▸ Exercise goal
Only one stretch of the data below is needed. Output the lines from the one with "(space group Pmmm)" up to and including the one with "Within AM05, defect", exactly as they stand.

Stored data
Within DFT (PBEsol), tetragonal Cu$_{2}$ZnSiTe$_{4}$ (space group I$\bar{4}$2m) (P = 4 GPa) is found to have an atomic volume of 25 Å³ per atom.
ZrSnSe4 (space group Cmmm) (at 1.5 GPa) was studied in r2SCAN meta-GGA, where its atomic volume equals 26 Å³ per atom.
Nb2WCN2 (space group P3m1) (uniaxial [0001] strain of +0.8%) was studied in DFT (PBE), where its atomic volume equals 11 Å³ per atom.
orthorhombic KLaTi$_{2}$O$_{6}$ (space group Pmm2) was studied in r2SCAN meta-GGA, where its atomic volume equals 12 Å³ per atom.
Within r2SCAN meta-GGA, monoclinic TaNbO$_{5}$ (space group Cm) (-0.75% isotropic strain within the (001) plane) is found to have an atomic volume of 17 Å³ per atom.
SnC (space group P63mc) (-3% uniaxial strain along [1-100]) was studied in WC, where its atomic volume equals 16 Å³ per atom.
Within r2SCAN meta-GGA, rhombohedral ordered YSc$_{0.5}$In$_{0.5}$N$_{2}$ (space group R3m) is found to have an atomic volume of 13 Å³ per atom.
SnBr4 (space group P-43m) was studied in r2SCAN+D3(BJ), where its atomic volume equals 36 Å³ per atom. As measured, SnBr4 (P21/c) has a volume of 38.96 Å³/atom (diffraction).
trigonal ordered Mg$_{0.5}$Cd$_{0.25}$Zn$_{0.25}$O (space group P3m1) (P3m1 atomic arrangement with 30% mixed pairs) was studied in MACE-MPA-0 (machine-learned potential), where its atomic volume equals 13 Å³ per atom.
orthorhombic Hf$_{2}$ZrVSi$_{4}$ (space group Pmmm) (P = 12 GPa) was studied in MACE-MPA-0 (machine-learned potential), where its atomic volume equals 15 Å³ per atom.
hexagonal NbWS$_{4}$ (space group P$\bar{6}$m2) was studied in rev-vdW-DF2, where its atomic volume equals 19 Å³ per atom.
Within PET-OMat-S (machine-learned potential), Nd2CuO4-type La$_{2}$PdO$_{4}$ is found to have an atomic volume of 15 Å³ per atom. When it is measured, the volume is 14.82 Å³/atom (diffraction).
Within SevenNet-0 (machine-learned potential), tetragonal Hf$_{2}$ZrGeO$_{8}$ (space group P$\bar{4}$2m) is found to have an atomic volume of 11 Å³ per atom.
orthorhombic GaAl$_{2}$Sb$_{3}$ (space group Imm2) was studied in PET-MAD-S 1.6 (machine-learned potential), where its atomic volume equals 29 Å³ per atom.
Within AM05, defect chalcopyrite ZnGa2S4 (space group I-4) is found to have an atomic volume of 21 Å³ per atom.
Cd4Zn2S3Se3 (space group P3m1) (-0.75% biaxial strain in the (0001) plane) was studied in PET-OMAD-S (machine-learned potential), where its atomic volume equals 24 Å³ per atom.
Within PET-MAD-S 1.6 (machine-learned potential), tetragonal KInHf$_{2}$O$_{6}$ (space group P4/mmm) (P = 5 GPa) is found to have an atomic volume of 13 Å³ per atom.
cubic ZrN was studied in PET-MAD-S 1.6 (machine-learned potential), where its atomic volume equals 12 Å³ per atom. Measurements on it find a volume of 11.99 Å³/atom (diffraction).
Sr2NbHfO6 (space group P4/mmm) (under 8 GPa pressure) was studied in DFT (PBEsol), where its atomic volume equals 13 Å³ per atom.
Within rigid-ion Morse (force field), rhombohedral Li$_{8}$TiO$_{6}$ (space group R$\bar{3}$) is found to have an atomic volume of 9 Å³ per atom.
Within r2SCAN meta-GGA, GaN (+3.6% isotropic strain within the (11$\bar{2}$0) plane) is found to have an atomic volume of 12 Å³ per atom. When unstrained GaN (P63mc) is measured, the volume is 11.52 Å³/atom (diffraction).
TiGe (space group F-43m) was studied in PW91, where its atomic volume equals 25 Å³ per atom.
Within DFT (PBEsol), orthorhombic AgAuSn$_{8}$ (space group C222) is found to have an atomic volume of 25 Å³ per atom.
Within PET-OMat-S (machine-learned potential), rhombohedral Ta$_{4}$Nb$_{3}$C$_{7}$ (space group R3m) is found to have an atomic volume of 11 Å³ per atom.
Within DFT (PBEsol), hexagonal LaIr$_{3}$Si$_{2}$ (space group P6/mmm) (P = 7.5 GPa) is found to have an atomic volume of 16 Å³ per atom.
orthorhombic HfTiCSi (space group Pmn2$_{1}$) (+2.4% isotropic strain within the (001) plane) was studied in DFT (PBEsol), where its atomic volume equals 14 Å³ per atom.
Within DFT (PBE), Cu is found to have an atomic volume of 12 Å³ per atom. When Cu (Fm-3m) is measured, the volume is 11.81 Å³/atom (diffraction).
GaIn5N6 (space group P3m1) was studied in DFT (PBEsol), where its atomic volume equals 15 Å³ per atom.
Within rev-vdW-DF2, rhombohedral Sn$_{3}$MgO$_{4}$ (space group R3m) is found to have an atomic volume of 17 Å³ per atom.
AuIn4 (space group Ccce) (+1.5% biaxial strain in the (001) plane) was studied in DFT (PBE), where its atomic volume equals 26 Å³ per atom.
Within rev-vdW-DF2, cubic Mo$_{2}$Co (space group Fm$\bar{3}$m) (P = 4 GPa) is found to have an atomic volume of 15 Å³ per atom.
tetragonal NaAgO (space group I4/mmm) (uniaxial strain ∥ [001]: -1%) was studied in DFT (PBE), where its atomic volume equals 18 Å³ per atom. When unstrained NaAgO (I4/mmm) is measured, the volume is 17.43 Å³/atom (diffraction).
Compound; System; Functional; Remark; Result
CH2OH* → CH2* + OH* on Al-terminated RuAl(100); -; RPBE//rev-vdW-DF2; not checked against measurements; ΔEr (each adsorbed species calculated separately) -0.85 eV
elementary step W(OH)Cl4* + * → WOCl4* + H* on W(110); -; r2SCAN+rVV10//rev-vdW-DF2; this method puts whole depositions too far uphill; ΔEr (each adsorbed species calculated separately) -0.88 eV
loss of one H atom from adsorbed CNH to the surface, forming CN* and H*, on Si-terminated Mo5Si3(110); -; rev-vdW-DF2; not checked against measurements; ΔEr (each adsorbed species calculated separately) -0.41 eV
otherwise H-terminated 1 ML Ge on Si(001)-(2×1); reaction Cl* + H* → HCl(g) (recombinative desorption) with one atom from each of two neighbouring top atoms that aren't dimerised (GeH-Cl and GeH-H), in-plane supercell area 2.36 nm²; RPBE//r2SCAN+rVV10; not checked against measurements; ΔE_rxn (separated products) -0.01 eV
amorphous SiO2 film surface with an areal OH density of 4.1/nm²; reaction O-H* + Ru(tmm)(CO)3 → O-Ru(CO)3(tmm·H)* (Ru(tmm)(CO)3 = tricarbonyl(trimethylenemethane)ruthenium), in-plane cell area 1.45 nm²; rev-vdW-DF2//r2SCAN+rVV10; "not checked against measurements; one patch of a glass that a learned potential made; the reference surface relaxed to a lower form; the slab has a lower form"; reaction energy to the adsorbed products, relative to the separated reactants -0.95 eV
the reaction CH* → C* + H* on Ni/Si-terminated NiSi(111) precovered with 7.8 Si per nm²; 1.16 nm² cell; r2SCAN+rVV10//rev-vdW-DF2; "not checked against measurements; the surface itself rearranges"; ΔEr (each adsorbed species calculated separately) 0.47 eV
a-SiCN:H with 39 at.% H (modeled as Si36N22C28H54); reaction Si-N + HF → Si-F + H-N of one molecule with one Si-N bond, at one 1.77 Å bond picked for a low transition state, with the attacked Si bonded to 1 H and 3 N, and the leaving N to 1 H and 2 Si at angles of 114° and 126° to the bond; rev-vdW-DF2 on r2SCAN+rVV10 geometries; "the same calculation in r2SCAN+rVV10 missed its lab check on reaction energies; the glass is a bond-switching model"; reaction energy relative to the gas-phase molecule and the pristine glass (negative = exothermic) -0.90 eV
clean (0001) surface of ruthenium; "reaction [C4H9S]* + HfCl4 → Cl* + [C4H9S]HfCl3 at a full inhibitor layer of butanethiol (bound by BuSH → C4H9S* + ½ H2; 5.7 per nm²), less one molecule per cell,, in-plane cell area 1.57 nm²"; rev-vdW-DF2//r2SCAN+rVV10; "not checked against measurements; the separated products may be too high"; reaction energy between isolated reactants and isolated products 0.85 eV
Si(100)-(2×1), with one H on each dimer atom; reaction Si-H* + HfCp2Cl2 → Si-Cl* + HfH(C5H5)2Cl (HfCp2Cl2 = dichlorobis(cyclopentadienyl)hafnium), 1.18 nm² cell; ωB97M-V//r2SCAN+rVV10; not checked against measurements; "reaction energy to the adsorbed products, relative to the separated reactants 0.16 eV; reaction energy between isolated reactants and isolated products 0.76 eV; reaction energy for desorption of the gaseous product 0.60 eV"
loss of one Br atom from adsorbed SiHBr2 to the surface, forming SiHBr* and Br*, on Si-terminated TaSi2(10-12); -; rev-vdW-DF2; "not checked against measurements; the surface itself rearranges"; ΔEr (each adsorbed species calculated separately) -0.78 eV
clean TiN(100) surface; "reaction [C2H3O2]* + WCl5 → Cl* + [C2H3O2]WCl4* at a full inhibitor layer of acetic acid (bound by AcOH → C2H3O2* + ½ H2; 5.6 per nm²), in-plane cell area 1.78 nm²"; optB88-vdW//r2SCAN+rVV10; "not checked against measurements; in the adsorbed product the ligand only bridges to the surface"; reaction energy to the adsorbed products, relative to the separated reactants -0.71 eV
TaN(10-11) surface reaction TaNI2* → TaNI* + I* (ε phase, N-terminated slab); -; r2SCAN+rVV10//rev-vdW-DF2; this method puts whole depositions too far uphill; ΔEr (each adsorbed species calculated separately) -0.11 eV
La2Si2O7 with an amorphous structure; reaction La-O + HF → La-F + H-O of one molecule with one La-O bond, at one 2.36 Å bond selected for low transition-state and product energies, attacked La coordinated by 7 O, leaving O by 3 La, La–O–La angles of 109° and 110° to the breaking bond; rev-vdW-DF2 on r2SCAN+rVV10 geometries; "the same calculation in r2SCAN+rVV10 missed its lab check on reaction energies; a learned potential made the glass; other bonds change too; the search is unsure in glasses with a metal; the molecule falls apart with no barrier; the attacked bond doesn't fully break"; reaction energy relative to the gas-phase molecule and the pristine glass (negative = exothermic) -2.45 eV
reaction AlH3* + CuI* → AlH3I* + Cu* on Cu(111); -; rev-vdW-DF2; "this method puts whole depositions too far uphill; a bond is so stretched that an adsorbate may be little more than its pieces"; ΔEr (each adsorbed species calculated separately) 0.17 eV
the reaction CH2OH* → CHOH* + H* on Co(0001); -; optB88-vdW//rev-vdW-DF2; not checked against measurements; ΔEr (each adsorbed species calculated separately) -0.16 eV
surface reaction CH3NH_ads → CH2NH_ads + H_ads on CoAl(110), Al/Co termination; -; r2SCAN+rVV10//rev-vdW-DF2; "not checked against measurements; the slab's lower magnetic state isn't used"; ΔEr (each adsorbed species calculated separately) -0.83 eV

| Formula | Symmetry | System | experimental value | Theory | Remark | Result |
|---|---|---|---|---|---|---|
| MoFeGa | I4mm | - | - | PET-OMat-S (machine-learned potential) | - | cell volume per atom 13.4 A^3/atom |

▸ Exercise output
orthorhombic Hf$_{2}$ZrVSi$_{4}$ (space group Pmmm) (P = 12 GPa) was studied in MACE-MPA-0 (machine-learned potential), where its atomic volume equals 15 Å³ per atom.
hexagonal NbWS$_{4}$ (space group P$\bar{6}$m2) was studied in rev-vdW-DF2, where its atomic volume equals 19 Å³ per atom.
Within PET-OMat-S (machine-learned potential), Nd2CuO4-type La$_{2}$PdO$_{4}$ is found to have an atomic volume of 15 Å³ per atom. When it is measured, the volume is 14.82 Å³/atom (diffraction).
Within SevenNet-0 (machine-learned potential), tetragonal Hf$_{2}$ZrGeO$_{8}$ (space group P$\bar{4}$2m) is found to have an atomic volume of 11 Å³ per atom.
orthorhombic GaAl$_{2}$Sb$_{3}$ (space group Imm2) was studied in PET-MAD-S 1.6 (machine-learned potential), where its atomic volume equals 29 Å³ per atom.
Within AM05, defect chalcopyrite ZnGa2S4 (space group I-4) is found to have an atomic volume of 21 Å³ per atom.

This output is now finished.